__Exercise description__. According to the message thread about repeaters, for how many years has the person replying to Nate Duehr been doing two-way radio?

__Excerpt provided__.

--- In Repeater-Builder@yahoogroups.com, Nate Duehr <[EMAIL PROTECTED]> wrote:
> Jim B. wrote:
> 
> >Doesn't matter-in fact a repeater that's tied up all day with chatter 
> >isn't available for emergency communications. Plus the more time it 
> >spends keyed up, the less time till something fails.
> >  
> >
> Dang... I better go turn my alarm clock off so I can save it for a day 
> when I really need to get up in the morning.
> 
> Or maybe I better go tell the local RBOC switch guys that they can't 
> provide 911 service through a busy #5ESS... all those electrons flowing 
> from the normal phone calls might wear it out!
> 
> Or maybe I should tell the police and fire dispatchers to "save" their 
> repeaters for a really bad day?
> 
> LOL... I hope you were joking, because that was a really funny 
> statement.  If it wasn't intended as a joke, it was supremely ignorant 
> of how electronics work... design the thing for 100% duty cycle and 
> forget about how much traffic it gets, designed right -- it doesn't 
> matter in the slightest how much activity it gets.
> 
> Nate Duehr, [EMAIL PROTECTED] - WY0X

No, I'm not kidding, but maybe you are???
I've been doing two-way radio for 25 years now, both commercial and
amateur. I was working on prog lines and Industrial
Disasters...uh...Dispatchers in Junior High. Somethings I've learned:
Transistors DO go soft, just like tubes, just not as fast (especially
RF transistors).

__Dataset section__.
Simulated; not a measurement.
{"formula": "Nb2Ru5SnB2", "space_group": "P4/mbm", "property": "Mössbauer parameters", "of": {"nucleus": "99Ru"}, "method": {"name": "r²SCAN", "program": "dft", "known_error": "In our tests its isomer shifts missed 11 measured ones by 0.06 mm/s on average, of a range of 1.9."}, "notes": ["The parameters are for atoms at rest. Velocities are for the γ ray of 89.4 keV. The coupling is eQVzz, for the excited level's tabulated quadrupole moment Q of +231 mb (Stone, IAEA, INDC(NDS)-0833, 2021). A site's number counts its element's sites in the structure's order.", "The isomer shift is against Ru metal, from the density at the nucleus by a straight line that is fitted to the measured shifts of 11 sites. Four of those are complex ions, which we calculated in salts of our own choice. We haven't compared this nucleus's calculated couplings with measured ones.", "Spin–orbit coupling is left out, which can move the gradients at and beside Sn. In our tests it moved some heavy elements' by next to nothing, and Bi's in Bi₂Se₃ by over half."], "values": {"sites": {"Ru1": {"isomer_shift_mm_per_s": -0.11, "quadrupole_coupling_mm_per_s": 0.44, "Vzz_1e21_V_per_m2": 5.74, "asymmetry": 0.3, "Vzz_axis": "along c"}, "Ru2": {"isomer_shift_mm_per_s": -0.31, "quadrupole_coupling_mm_per_s": -0.09, "Vzz_1e21_V_per_m2": -1.21, "asymmetry": 0.45, "Vzz_axis": "at right angles to c"}}, "mean_isomer_shift_mm_per_s": -0.27}, "structure": {"cell": {"a": 9.43, "c": 3.008}, "sites": [["Nb", "4g", 0.1765, 0.6765, 0], ["Ru", "2c", 0, 0.5, 0.5], ["Ru", "8j", 0.0707, 0.2216, 0.5], ["Sn", "2a", 0, 0, 0], ["B", "4g", 0.3783, 0.8783, 0]], "relaxed_in": "r²SCAN", "starting_structure": "a calculated one from the Alexandria database"}, "ground_state": {"method": "r²SCAN", "program": "dft", "energy_above_hull_meV_per_atom": 0, "magnetic_order": "none"}, "notes_on_the_results": {"notes": ["At Ru2, a coarser mesh of k-points changes the quadrupole coupling by 0.01 mm/s.", "By Löwdin's projections, Ru1's d orbitals hold 7.20 electrons, and dxy + dx²−y² − (dxz + dyz)/2 − dz² is +0.06, with z along the axis of Vzz; Ru2's d orbitals hold 7.38 electrons, and dxy + dx²−y² − (dxz + dyz)/2 − dz² is +0.02, with z along the axis of Vzz. These counts move charge from anions to cations, so they compare only between sites with like neighbours, and to about 0.03 electron. A positive imbalance makes Vzz more positive, but uneven p orbitals, which aren't counted, often outweigh it."]}, "run_times": {"this_property": ["r²SCAN single point with electric field gradients, 2 runs (20 atoms): 16 s (324 k-points) and 19 s (700 k-points) on 16 vCPUs (AMD EPYC).", "r²SCAN single point (20 atoms, 324 k-points): 19 s on 16 vCPUs (AMD EPYC).", "Together these used 14 vCPU-minutes."]}}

__Output__. 25 years.